Magnum Real Estate Group is using its digital platforms to get the word out about its new structures. Right now, the brand’s properties include 100 Barclay, a new luxury structure located in Tribeca that used to be home to Verizon, in addition to CODA, a rental to condo conversion structure in Gramercy and 196 Orchard Street, both of which have followed completely different ways of marketing. And while the unique stories behind the properties help them stand out to potential owners and renters, in order to see the units be taken off the market, it’s up to Magnum to ensure that they’re maintaining strong relationships with consumers. That means finding a balance between both digital and old school tactics.

“At its core, real estate is rooted in relationships. But instead of always picking up the phone and calling people, we’re now targeting them with campaigns on platforms like Facebook, Twitter and Instagram. And the introduction of those mediums means that what consumers want is different. They no longer want to be sold a home, they want to be sold a lifestyle,” Marton said. “That’s why it’s crucial to be engaging and interactive when finding potential clients.”

That focus on turning what used to be a 2D experience into a full lifestyle is a trend that’s expected to continue driving the real estate industry forward in the months and years ahead. Because people have access to limitless information in real time, properties, developments and realtors need to go above and beyond to ensure that consumers can easily find what they’re looking for just by doing some light research.
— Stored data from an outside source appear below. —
Calculated properties

Q: What does GGA-PBEsol give for Na4Ta3NbSe6Te2 [Cm]?
A: The volume is 21.0 Å³ per atom.

Task: estimate the r2SCAN+rVV10 result for Co at the Ge position in α-germanium telluride [R3m] (1-in-16 replacement).
Answer: net spin moment of the cell 3 μB and largest spin moment on one atom 2.345 μB

Q: What does LDA give for vanadium at the Zr position in ZrBr2I2 [P-1] (1-in-6 replacement)?
A: The net spin moment of the cell is 0.999 μB and the largest spin moment on one atom is 1.066 μB.

Task: estimate the r2SCAN+D3(BJ) result for TeOSe [P2_1/m].
Answer: lattice constant a 4.284 Å, lattice constant b 3.701 Å and lattice constant c 7.876 Å

Q: What does HSE give for O at the N position (next to 2 Hf and 4 Ti) in ordered Hf0.75Ti0.25N [P4/mmm] (1-in-16 replacement)?
A: The substitution energy is -1.51 eV.

Task: estimate the r2SCAN+SOC result for the (11-20) surface of BaAuGe [P-6m2] (6.7 Å film).
Answer: computed band gap 0.00 eV

Task: estimate the HSEsol result for a (110)-oriented surface of ordered W0.5Mo0.5Si [P4mm] (film 13.4 angstroms in thickness) (remark: doubtful: it includes the strain energy of another functional's geometry).
Answer: surface energy 2.66 J/m²

Q: What does vdW-DF3-opt1 give for Ti2SnS4Te2 [Cm]?
A: The density of states within about 0.4 eV of the Fermi level is 0.324 states/eV per atom.

Task: estimate the LDA result for In5P3Sb2 [C2].
Answer: computed band gap 0.00 eV

Q: What does LDA give for Pb7Se6Te [R-3m]?
A: The computed widest gap near the Fermi level is 0.418 eV and the computed gap between filled and empty levels is 0.418 eV.

Q: What does GGA-PBEsol give for Sc3AlTe6 [R-3]?
A: The formation energy is -1.00 eV per atom.

Task: estimate the r2SCAN+rVV10 result for Rb2RhCo2S4 [Fmmm].
Answer: largest spin moment on one atom 1.188 μB

Task: estimate the GGA-PBEsol result for CdZn2STe2 [Imm2].
Answer: volume 26.7 Å³ per atom

Q: What does r2SCAN+rVV10 give for Sn substituting for Sb in Cs2PbSbH [P21/m] (1 in 8)?
A: The net spin moment of the cell is 1 μB and the largest spin moment on one atom is 0.370 μB.

Task: estimate the r²SCAN result for a (010)-oriented surface of PtNi3Si4 [P2_1/m] (film 3.4 angstroms in thickness).
Answer: density of states within about 0.2 eV of the Fermi level 0.427 states/eV per atom

Q: What does GGA-PBEsol give for S at the Se position in BeAg2GeSe4 [I-4] (1-in-16 replacement)?
A: The substitution energy is -0.26 eV.

Q: What does LDA give for Ba2OHI [C2/m] (remark: doubtful: it includes the strain energy of another functional's geometry)?
A: The formation energy is -2.06 eV per atom.

Q: What does GGA-PBEsol give for TaNbCN [P3m1]?
A: The density of states within about 0.2 eV of the Fermi level is 0.502 states/eV per atom, the mean Fermi velocity is 3.865 10⁵ m/s, the shear modulus (Hill average) is 194.6 GPa, the Young's modulus (Hill average) is 485.9 GPa, the elastic constant C11 is 573.9 GPa and the elastic constant C12 is 208.9 GPa.

Task: estimate the r²SCAN result for HfTa5Mn6 [Cmmm] (remark: doubtful: it includes the strain energy of another functional's geometry).
Answer: formation energy -0.11 eV per atom

Q: What does BEEF-vdW give for a (010)-oriented surface of TiMo3 [Immm] (film 4.4 angstroms in thickness)?
A: The computed band gap is 0.00 eV.

Task: estimate the LDA result for a neutral H interstitial defect in ScInTe2 [R3m] (28 atoms per supercell).
Answer: density of states within about 0.4 eV of the Fermi level 0.143 states/eV per atom

Task: estimate the rVV10 result for a 2D sheet of AgCoCl3 [Cmc2_1] (1L) (remark: not the ground state).
Answer: electron affinity 5.73 eV

Q: What does PET-OMAD-S (machine-learned potential) give for SrCaMg2Zn2Ge4 [C222]?
A: The formation energy is -0.41 eV per atom.

Q: What does HSE give for Pt substituting for Mo in TaMoN [P4/nmm] (1 in 8)?
A: The density of states within about 0.4 eV of the Fermi level is 0.271 states/eV per atom.

Task: estimate the GGA-PBEsol result for a slab cut parallel to the (110) plane of Na2LiCoH6 (ca. 7 Å thick).
Answer: ionization potential 4.30 eV

Task: estimate the HSE result for Ir2CoZn [R3m].
Answer: net magnetic moment 0.54 μB per atom

Q: What does BLYP give for MgYNi2Si2 [P-3m1]?
A: The density of states within about 0.2 eV of the Fermi level is 0.517 states/eV per atom.

Q: What does r2SCAN+SOC give for vanadium at the La position in rhombohedral perovskite lanthanum gallate (1-in-6 replacement)?
A: The net spin moment of the cell is 1.993 μB, the largest spin moment on one atom is 1.851 μB and the largest orbital moment on one atom, in size is 0.028 μB.

Task: estimate the r²SCAN result for a (001)-oriented surface of Pd6CuAl2 [Fmmm] (film 18.2 angstroms in thickness).
Answer: density of states within about 0.2 eV of the Fermi level 0.282 states/eV per atom

Q: What does LDA give for SbAsP6 [R3]?
A: The bulk modulus is 45 GPa.

Task: estimate the HSE result for the (11-20) surface of CdGa4Sb4S [R3m] (4.3 Å film).
Answer: computed smallest direct gap 2.117 eV

Q: What does HSE give for a (11-20)-oriented surface of Al4P2AsSb [P3m1] (film 4.0 angstroms in thickness)?
A: The mean distance to the nearest neighbour is 2.362 Å, the distance between the film's outermost nuclei is 3.030 Å and the shortest distance between two atoms is 2.292 Å.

“Finding long-term success in the real estate industry comes down to staying ahead of the curve. You need to continue to build—and sell—what the market wants, which means working with the best design team to ensure that you’re both fashionable and timeless,” said Marton. “Right now, consumers have more access to instant information than ever before. In order to capitalize on that, you need to ensure that your buildings and listings are out there in front of the right audience. Without that strong digital media presence, it’s difficult to maintain the relationships that are essential to thriving in real estate.”